Gui told The Bookseller she is especially “disappointed” in the UK's efforts to bring home the illegally detained bookseller and dissident from China. The UK has “a responsibility” to uphold the "one nation, two systems" principle in Hong Kong, Gui said. Under the joint declaration in 1984 over Hong Kong’s future, China had given Hong Kong autonomy over its own laws and guaranteed freedom of speech.
"I feel a little bit disappointed the UK government hasn't done much,” she said. "I see in part it might be due to internal turmoil within UK politics lately, but I think it's really important because the UK has the role that it does in the Sino-British declaration and the agreements that were made. It's important symbolically the UK steps up to demonstrate this is unacceptable. The UK has a responsibility because of its history with HK and China to lead action in the international community.”

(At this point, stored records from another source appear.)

| Compound | Space group | System | Theory | Remark | Result |
|---|---|---|---|---|---|
| Li2InGaTe4 | I-42m | - | DFT (PBEsol) | - | lowest ω_opt(Γ) (< 0 if imaginary) 44.56 cm-1 |
| BeCN2 | I-4m2 | at 2.5 GPa | PET-OMat-S (machine-learned potential) | - | average volume per atom 9.4 Å³ per atom |
| Al4ZnGa | P4/mmm | - | HSE12+SOC | - | average volume per atom 16.2 Å³ per atom |
| ScPtF6 | P-1 | - | HSE06 hybrid DFT | - | E_f -2.60 eV per atom |
| AuNiSn | P4/nmm | at the lattice parameters of CuNiSn | DFT (PBEsol) | - | out-of-plane (c-axis) ρλ product 8.443 10⁻¹⁶ Ω m² |
| CaCu4In | F-43m | - | rSCAN | - | average DOS within approximately ±0.2 eV of the Fermi level 0.444 states/eV per atom |
| ordered Hg0.4Zn0.6Se0.8Te0.2 | R3m | -0.5% equibiaxial strain in (0001) | HSE06 hybrid DFT | - | average volume per atom 26.6 Å³ per atom |
| Ta2GaC | R3m | - | PET-MAD-S 1.6 (machine-learned potential) | - | average volume per atom 14.1 Å³ per atom |
| Be4Te3O | P-43m | - | r2SCAN+D3(BJ) | doubtful: it includes the strain energy of another functional's geometry | E_f -0.65 eV per atom |
| CaAsH | P21/m | - | HSE06 hybrid DFT | - | density 3.348 g/cm³; avg. NN distance r_NN 1.894 Å; length of lattice vector a 4.160 Å; b 4.546 Å; lattice parameter c 6.142 Å; lattice parameter β (conventional cell) 97.83 deg |
| NaTlS2 | P-6m2 | - | DFT-LDA | doubtful: it includes the strain energy of another functional's geometry | E_f -0.56 eV per atom |
| Sr2Zn2In2Al3Ga | C2 | - | HSE06 hybrid DFT | - | E_f -0.31 eV per atom |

Gui, a masters student living in the UK, has been branded a “troublemaker” by the Chinese foreign ministry for her role in publicising her father's case, and is isolated from her extended family in mainland China out of concern they are under surveilance. "I don't feel I'm in a position to contact them at the moment, thinking it's not unlikely my dad's family are all under some extent of surveillance - and having been called 'a trouble maker' by the foreign ministry I don't think I would be doing them any favours by contacting them," she said.
While she said this was “a scary thing to hear”, she is determined to continue raising awareness of her father’s imprisonment, appearing first at Gothenburg Book Fair last month and again at FBF this week, despite veiled threats and calls from her father that her doing so would "make things worse" for him.
"It's surreal it's been almost a year," she said. "I don't know how else to describe it. The more that time passes, a resolution to all this seems further and further away. I was hoping he would be released quite quickly, especially when all of his colleagues started coming back in the spring. Now that nothing has happened in so long, it's been a year and there haven't been any signs that anything is going to happen anytime soon …I'm starting to feel like I don't even know if I can ever expect to see him again.
"I've tried to come to terms with that. I don't know in what terms to think about it in. I can't do anything about that apart from trying to raise the profile of the case."
She added: "Theoretically he could be released tomorrow or they could keep him for the rest of his life; I have no idea. I still don't know [on what formal charge he has been detained under]. I haven't been told.”
The Swedish government has been pursuing the case at a consular level pressing for access and details of the charges against Gui. According to Angela Gui, he appeared "very tired” during Swedish diplomats’ most recent visit at the end of September.
The business of selling the kinds of political books Gui used to publish has been affected following his kidnapping and detention, with Singaporian chain Page One pulling titles from its shelves in January. A clerk at the store said earlier this year, "We are not going to sell them again. I think you can understand." Angela Gui said of this, while many of her father's books were, perhaps unfairly, dismissed as "tabloid", this too was "a really important outlet for people to start thinking critically about their leadership for having been exposed to any alternate narrative or opinion", particularly in China.
"Most of the business of selling this kind of book in HK has now shut down after what happened to my dad and his colleagues and I think that is really significant," she said.